● **EXERCISE**
In the records below, begin at the line containing "0.912 eV | - |" and end at the line containing "1.154 eV | - |"; quote every line in that span exactly, including both boundary lines, and no others.

Collection entries
Computed values

According to r²SCAN+rVV10 with HSE06 band edges, hexagonal GaN(0001)A on top of trigonal HfS₂(0001) has a VBM of the film relative to the substrate of -1.41 eV and a CBM of the film relative to the substrate of -0.0613 eV. According to r²SCAN+rVV10 with HSE06 band edges, SiO₂(001) (P4₃2₁2) on top of tetragonal SnO₂(110) has a VBM of the film relative to the substrate of -0.622 eV and a CBM of the film relative to the substrate of 4.12 eV. At the r²SCAN+rVV10 with HSE06 band edges level, cubic ZnGa₂O₄(110) on top of orthorhombic Bi₂Al₄O₉(100) shows a VBM of the film relative to the substrate of -1.68 eV and a CBM of the film relative to the substrate of -1.12 eV. At the r²SCAN+rVV10 with HSE06 band edges level, cubic CdS(110) on top of rhombohedral KErTe₂(101̄1) (remark: 4f levels left out) shows a VBM of the film relative to the substrate of -1.48 eV and a CBM of the film relative to the substrate of -1.01 eV. At the r²SCAN+rVV10 with HSE06 band edges level, trigonal BeF₂(101̄0) on top of orthorhombic BeSiN₂(010) shows a VBM of the film relative to the substrate of -4.29 eV and a CBM of the film relative to the substrate of 0.275 eV. According to r²SCAN+rVV10 with HSE06 band edges, cubic CuI(110) on top of TiO₂(110) (P4₂/mnm) has a VBM of the film relative to the substrate of 2.33 eV and a CBM of the film relative to the substrate of 1.51 eV. At the r²SCAN+rVV10 with HSE06 band edges level, TiO₂(100) (P4₂/mnm) on top of SnSe(100) (Pnma) shows a VBM of the film relative to the substrate of -3.11 eV and a CBM of the film relative to the substrate of -0.713 eV. According to r²SCAN+rVV10 with HSE06 band edges, R-3c AlF3(01-12) on P-4m2 HgCdTe2(100) [zincblende (110)] has a VBM of the film relative to the substrate of -7.46 eV and a CBM of the film relative to the substrate of 2.85 eV. According to r²SCAN+rVV10 with HSE06 band edges, cubic RbCl(100) on top of cubic MgSe₂(100) has a VBM of the film relative to the substrate of -2.10 eV and a CBM of the film relative to the substrate of 1.53 eV. According to r²SCAN+rVV10 with HSE06 band edges, cubic AgCl(100) on top of monoclinic Bi₂Se₃O₁₀(100) has a VBM of the film relative to the substrate of 2.51 eV and a CBM of the film relative to the substrate of 0.177 eV. At the r²SCAN+rVV10 with HSE06 band edges level, cubic SrTiO₃(110) on top of monoclinic Pb₂O₃(100) shows a VBM of the film relative to the substrate of -1.11 eV and a CBM of the film relative to the substrate of 0.238 eV. At the r²SCAN+rVV10 with HSE06 band edges level, cubic KCl(100) on top of tetragonal FeGa₃(001) shows a VBM of the film relative to the substrate of -3.57 eV and a CBM of the film relative to the substrate of 2.10 eV. At the r²SCAN+rVV10 with HSE06 band edges level, cubic Xe(100) on top of tetragonal BAsO₄(100) shows a VBM of the film relative to the substrate of 3.05 eV and a CBM of the film relative to the substrate of 3.28 eV. At the r²SCAN+rVV10 with HSE06 band edges level, cubic CsF(100) on top of cubic PbSe(100) shows a VBM of the film relative to the substrate of -4.03 eV and a CBM of the film relative to the substrate of 3.01 eV. According to r²SCAN+rVV10 with HSE06 band edges, cubic MgTe₂(100) on top of HfO₂(100) (Pca2₁) has a VBM of the film relative to the substrate of 3.56 eV and a CBM of the film relative to the substrate of -0.735 eV. At the r²SCAN+rVV10 with HSE06 band edges level, Fm-3m SrF2(110) on Fd-3m ZnGa2O4(110) shows a VBM of the film relative to the substrate of -1.64 eV and a CBM of the film relative to the substrate of 3.01 eV. At the r²SCAN+rVV10 with HSE06 band edges level, cubic SrO(100) on top of tetragonal PbTiO₃(100) shows a VBM of the film relative to the substrate of -0.587 eV and a CBM of the film relative to the substrate of 1.33 eV. According to r²SCAN+rVV10 with HSE06 band edges, cubic MgO(100) on top of tetragonal AgGaTe₂(101) has a VBM of the film relative to the substrate of -1.64 eV and a CBM of the film relative to the substrate of 3.99 eV. At the r²SCAN+rVV10 with HSE06 band edges level, cubic CdF₂(110) on top of cubic AlP(110) shows a VBM of the film relative to the substrate of -3.61 eV and a CBM of the film relative to the substrate of -0.647 eV. At the r²SCAN+rVV10 with HSE06 band edges level, cubic Cu₃NbS₄(100) on top of orthorhombic Rh₂O₃(100) shows a VBM of the film relative to the substrate of -0.533 eV and a CBM of the film relative to the substrate of -0.517 eV. At the r²SCAN+rVV10 with HSE06 band edges level, cubic SrS(100) on top of orthorhombic KAuO₂(010) shows a VBM of the film relative to the substrate of -0.597 eV and a CBM of the film relative to the substrate of -0.0805 eV. According to r²SCAN+rVV10 with HSE06 band edges, cubic SrS(100) on top of orthorhombic SiSe₂(010) has a VBM of the film relative to the substrate of 1.30 eV and a CBM of the film relative to the substrate of 2.06 eV. According to r²SCAN+rVV10 with HSE06 band edges, cubic NaCl(100) on top of monoclinic Ba₂TiO₄(001) has a VBM of the film relative to the substrate of -0.888 eV and a CBM of the film relative to the substrate of 0.0325 eV. At the r²SCAN+rVV10 with HSE06 band edges level, P-3m1 HfS2(0001) on P-4m2 InGaP2(100) [zincblende (110)] shows a VBM of the film relative to the substrate of -1.29 eV and a CBM of the film relative to the substrate of -1.22 eV. According to r²SCAN+rVV10 with HSE06 band edges, Fm-3m KI(100) on F-43m CdTe(110) has a VBM of the film relative to the substrate of -1.10 eV and a CBM of the film relative to the substrate of 2.32 eV. According to r²SCAN+rVV10 with HSE06 band edges, P42/mnm TiO2(100) on Pnma BaI2(001), fit 2 has a VBM of the film relative to the substrate of -2.16 eV and a CBM of the film relative to the substrate of -2.68 eV. At the r²SCAN+rVV10 with HSE06 band edges level, orthorhombic MgGeN₂(100) on top of orthorhombic AlInN₂(010) [wurtzite (10-10)] shows a VBM of the film relative to the substrate of -0.482 eV and a CBM of the film relative to the substrate of 1.17 eV. At the r²SCAN+rVV10 with HSE06 band edges level, tetragonal MgF₂(110) on top of monoclinic Ta₂O₅(100) shows a VBM of the film relative to the substrate of -2.25 eV and a CBM of the film relative to the substrate of 2.69 eV. At the r²SCAN+rVV10 with HSE06 band edges level, trigonal La₂O₃(0001) on top of cubic Ge(111) shows a VBM of the film relative to the substrate of -4.03 eV and a CBM of the film relative to the substrate of 0.573 eV. According to r²SCAN+rVV10 with HSE06 band edges, R-3c Al2O3(0001) on P-3m1 PtS2(0001) has a VBM of the film relative to the substrate of -0.818 eV and a CBM of the film relative to the substrate of 6.18 eV. According to r²SCAN+rVV10 with HSE06 band edges, cubic CdF₂(110) on top of cubic BaTe(100) has a VBM of the film relative to the substrate of -4.36 eV and a CBM of the film relative to the substrate of -1.18 eV. According to r²SCAN+rVV10 with HSE06 band edges, cubic SiGe(110) on top of tetragonal Ba₂ZrO₄(001) has a VBM of the film relative to the substrate of 2.80 eV and a CBM of the film relative to the substrate of -0.804 eV.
First-principles data

[SOGGA] HfTi₂Al₄ (space group I4/mmm, tetragonal), (101) surface plane, film 16.6 angstroms in thickness: calculated band gap = 0.00 eV
[vdW-DF] Y₂NbVSe₈ (space group I4̄, tetragonal) (remark: doubtful: the cell and its end members may not have kept one structure): mixing energy relative to YVSe₄ and YNbSe₄ in the I41/a structure = 2.227 meV per atom
[r2SCAN+rVV10] Pt₄Ag (space group I4/m, tetragonal), (100) surface plane, film 9.4 angstroms in thickness: mean density of states in a window of roughly ±0.2 eV centred on EF = 1.384 states/eV per atom
[r2SCAN meta-GGA] ordered Hg₀.₇₅Zn₀.₂₅Te (space group I4̄2m, tetragonal), (100) surface plane, film 9.6 angstroms in thickness: average nearest-neighbour interatomic distance = 2.829 Å, film thickness measured between the outermost atomic centers = 10.24 Å, minimum distance between any two atoms = 2.661 Å
[DFT (PBEsol)] Hf2Se3 (space group R-3), neutral H interstitial, 30-atom cell: mean density of states in a window of roughly ±0.4 eV centred on EF = 0.392 states/eV per atom
[DFT (PBEsol)] YSc₂RhAl₃Si₂ (space group Amm2, orthorhombic), neutral silicon vacancy, 36-atom host supercell, chemical potentials taken from the elemental phases: formation energy E_f = 2.62 eV
[HSE06 hybrid DFT] NpH2 (space group Fm-3m), Zr substituting for Np, 1 in 8 (remark: not the ground state; doubtful: the cells may be in different spin or electronic states, so their differences needn't come from the stated change): mean density of states in a window of roughly ±0.4 eV centred on EF = 0.170 states/eV per atom, spin polarization around the Fermi energy = -24.32 %, total magnetization of the cell = 28.97 Bohr magnetons, largest atomic spin magnetic moment = 3.165 Bohr magnetons
[rev-vdW-DF2] ordered Ta₀.₃₇₅Nb₀.₆₂₅P (space group Amm2, orthorhombic), neutral tantalum vacancy (site 1 of 2), supercell of 32 atoms: calculated gap between the highest occupied and lowest unoccupied levels = 0.000 eV
[rMS-RPBEl] V₄C₂PS (space group P6̄m2, hexagonal): mean density of states in a window of roughly ±0.2 eV centred on EF = 0.534 states/eV per atom
[PET-OMat-S (machine-learned potential)] Pd₅Ni (space group P4/mmm, tetragonal), (110) surface plane, film 5.8 angstroms in thickness: surface energy = 1.57 J/m²
[r2SCAN meta-GGA] Sc₄Zn₃Si (space group R3̄m, rhombohedral), neutral zinc vacancy (next to 8 Sc and 6 Zn), supercell of 32 atoms: mean density of states in a window of roughly ±0.4 eV centred on EF = 0.701 states/eV per atom
[r2SCAN meta-GGA] Ag₂HgSnS₃Te (space group Cm, monoclinic), (010) surface plane, film 4.1 angstroms in thickness: E_vac − E_VBM = 6.05 eV
[DFT (PBEsol)] InGa₄P₄As (space group R3m, rhombohedral): calculated max. energy gap near EF = 0.912 eV, calculated gap between the highest occupied and lowest unoccupied levels = 0.912 eV
[rev-vdW-DF2] SrAuP (space group P2₁3, cubic), (001) surface plane, film 13.1 angstroms in thickness: CBM depth below vacuum = 3.84 eV
[r2SCAN meta-GGA] Y4CNS2 (space group P-3m1): cell length a = 3.661 Å, length of lattice vector c = 12.76 Å
[r2SCAN meta-GGA] SrCaGaSi (space group Amm2, orthorhombic), neutral strontium vacancy, supercell of 28 atoms: mean density of states in a window of roughly ±0.4 eV centred on EF = 0.415 states/eV per atom
[r2SCAN meta-GGA] MgO₂ (space group Pa3̄, cubic), (110) surface plane, film 3.4 angstroms in thickness: surface energy = 1.55 J/m²
[r2SCAN+D3(BJ)-ATM+SOC] Sn₂GeS₃Se₃ (space group P3m1, trigonal), neutral antisite sulfur on the germanium sublattice, 36-atom host supercell, chemical potentials taken from the elemental phases (remark: doubtful: it includes the strain energy of another functional's geometry): formation energy E_f = 1.74 eV
[r2SCAN meta-GGA] ordered AlP₀.₅As₀.₅ (space group R3̄m, rhombohedral), (112̄0) surface plane, film 7.2 angstroms in thickness: E_vac − E_VBM = 4.89 eV
[HISS] CsRhSe2 (space group P-3m1), (11-20) surface, 7.7 Å film: CBM depth below vacuum = 2.26 eV
[r2SCAN meta-GGA] Hf2Ni4ZnIn (space group P-3m1): formation energy = -0.40 eV/atom
[HSE06 hybrid DFT] Ru2Ni3Al2Si3 (space group Amm2) (remark: doubtful: the cell and its end members may not have kept one structure): mixing energy relative to Ru₂Ni₃Al₅ and Ru₂Ni₃Si₅ in the Cmmm structure = -74.94 meV per atom
[r2SCAN meta-GGA] La₄Te₂SeS (space group P2/m, monoclinic): cell length a = 7.612 Å, unit-cell edge length b = 4.383 Å, length of lattice vector c = 7.747 Å
[vdW-DF3-opt1] IrRh6Pd (space group P4/mmm), Cu substituting for Pd, 1 in 4: mean density of states in a window of roughly ±0.4 eV centred on EF = 1.308 states/eV per atom
[r2SCAN meta-GGA] zircon-type YbVO₄, (100) surface plane, film 10.5 angstroms in thickness: largest atomic spin magnetic moment = 0.952 Bohr magnetons
[r2SCAN meta-GGA] Ta₃W₁₃ (space group Amm2, orthorhombic): cell length a = 6.384 Å, unit-cell edge length b = 9.033 Å, length of lattice vector c = 9.040 Å, density = 18.68 g/cm^3, average nearest-neighbour interatomic distance = 2.750 Å, Ta–neighbour distance averaged over the 8 closest atoms = 2.783 Å
[r2SCAN meta-GGA] SrPtAs₂ (space group Cmcm, orthorhombic): mean density of states in a window of roughly ±0.4 eV centred on EF = 0.320 states/eV per atom
[MVS] AlVNb2O8 (space group Cm): magnetic moment per atom = 0.17 Bohr magnetons per atom
[WC] Rb₂KV₃Cl₁₈ (space group Imm2, orthorhombic): calculated band gap = 0.74 eV
[HISS] MnFeAl₂ (space group I4̄m2, tetragonal), (100) surface plane, film 3.6 angstroms in thickness: mean density of states in a window of roughly ±0.2 eV centred on EF = 0.276 states/eV per atom, spin polarization around the Fermi energy = -3.67 %, largest atomic spin magnetic moment = 3.936 Bohr magnetons
[r2SCAN+D3(BJ)] VSCl (space group C2/m, monoclinic), freestanding sheet, 2L: average nearest-neighbour interatomic distance = 2.350 Å, thickness t measured between outermost atomic centres = 8.798 Å, average interlayer spacing = 5.882 Å
[r2SCAN meta-GGA] Mg₂In₅Bi (space group Pbam, orthorhombic): formation energy = -0.03 eV/atom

DFT results

| Formula | Symmetry | Case | Theory | Remark | Result | experiment |
|---|---|---|---|---|---|---|
| Ga3InP4 | P3m1 | (10-10) in-plane biaxial strain of -1% | HSEsol | - | calculated smallest direct gap 1.563 eV | - |
| Cl2FI | P-1 | - | HISS+SOC | - | calculated smallest direct gap 3.575 eV; hole mass (harmonic mean over directions) 3.851 m_e | - |
| GaInPSb | P3m1 | - | SCAN | - | calculated smallest direct gap 0.238 eV | - |
| RbKLu2P2O | I4mm | on the lattice of RbKSc2P2O | HSE06 hybrid DFT | - | calculated smallest direct gap 0.912 eV | - |
| Ge9Si7 | P3m1 | - | HSE06 hybrid DFT | - | calculated smallest direct gap 1.154 eV | - |
| InSb3S2Te4 | Pm | +1% biaxial strain in the (001) plane | HSE06+D3 | - | calculated smallest direct gap 1.079 eV; energy relative to the unstrained cell 1.225 meV/atom; mean in-plane stress, positive in tension 0.663 GPa | - |
| As2K2Pb | Ibam | - | mTASK | - | calculated smallest direct gap 1.445 eV | - |
| HfO2 | Pca21 | - | OFR2 | - | calculated smallest direct gap 4.672 eV | HfO2 (monoclinic, P21/c): smallest direct gap 5.61 eV (powder, 300 K, diffuse reflectance) |
| sinoite (N2OSi2) | - | applied [100]–[001] shear of +1.2% | M08-HX | - | calculated smallest direct gap 8.267 eV | - |
| MgZn2InGaO6 | Pm | - | PBE0@PBE | - | calculated smallest direct gap 3.463 eV | - |
| C10H6N4O4 | Fmmm | at 1 GPa | HSE03 | - | calculated smallest direct gap 2.674 eV | - |
| KN2P | Fd-3m | - | DFT-LDA | - | calculated smallest direct gap 2.300 eV | - |
| BaPb2Sc4O9 | R-3m | - | RS-DDH | - | calculated smallest direct gap 3.575 eV | - |
| AlBaCuS3 | Cmcm | - | GGA-PBEsol | - | calculated smallest direct gap 0.707 eV | - |
| O6Pb2ScTa | P4/mbm | uniaxially strained by -3% along [100], zero transverse strain | sX-LDA | - | calculated smallest direct gap 2.308 eV | - |
| CuO4RbW | I-4 | (001) in-plane biaxial strain of -1.5% | DD-r2SCANH | - | calculated smallest direct gap 4.655 eV | - |
| BaBiCuTe3 | Cmcm | at the lattice parameters of BaYCuTe3 | HSE06 hybrid DFT | - | calculated smallest direct gap 1.703 eV; median energy of the optical transitions 3.815 eV | - |
| BeCdSe4Ti | I-4 | - | GGA-PBEsol | - | calculated smallest direct gap 1.471 eV | - |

● **RESULT OF THIS TASK**
| RbKLu2P2O | I4mm | on the lattice of RbKSc2P2O | HSE06 hybrid DFT | - | calculated smallest direct gap 0.912 eV | - |
| Ge9Si7 | P3m1 | - | HSE06 hybrid DFT | - | calculated smallest direct gap 1.154 eV | - |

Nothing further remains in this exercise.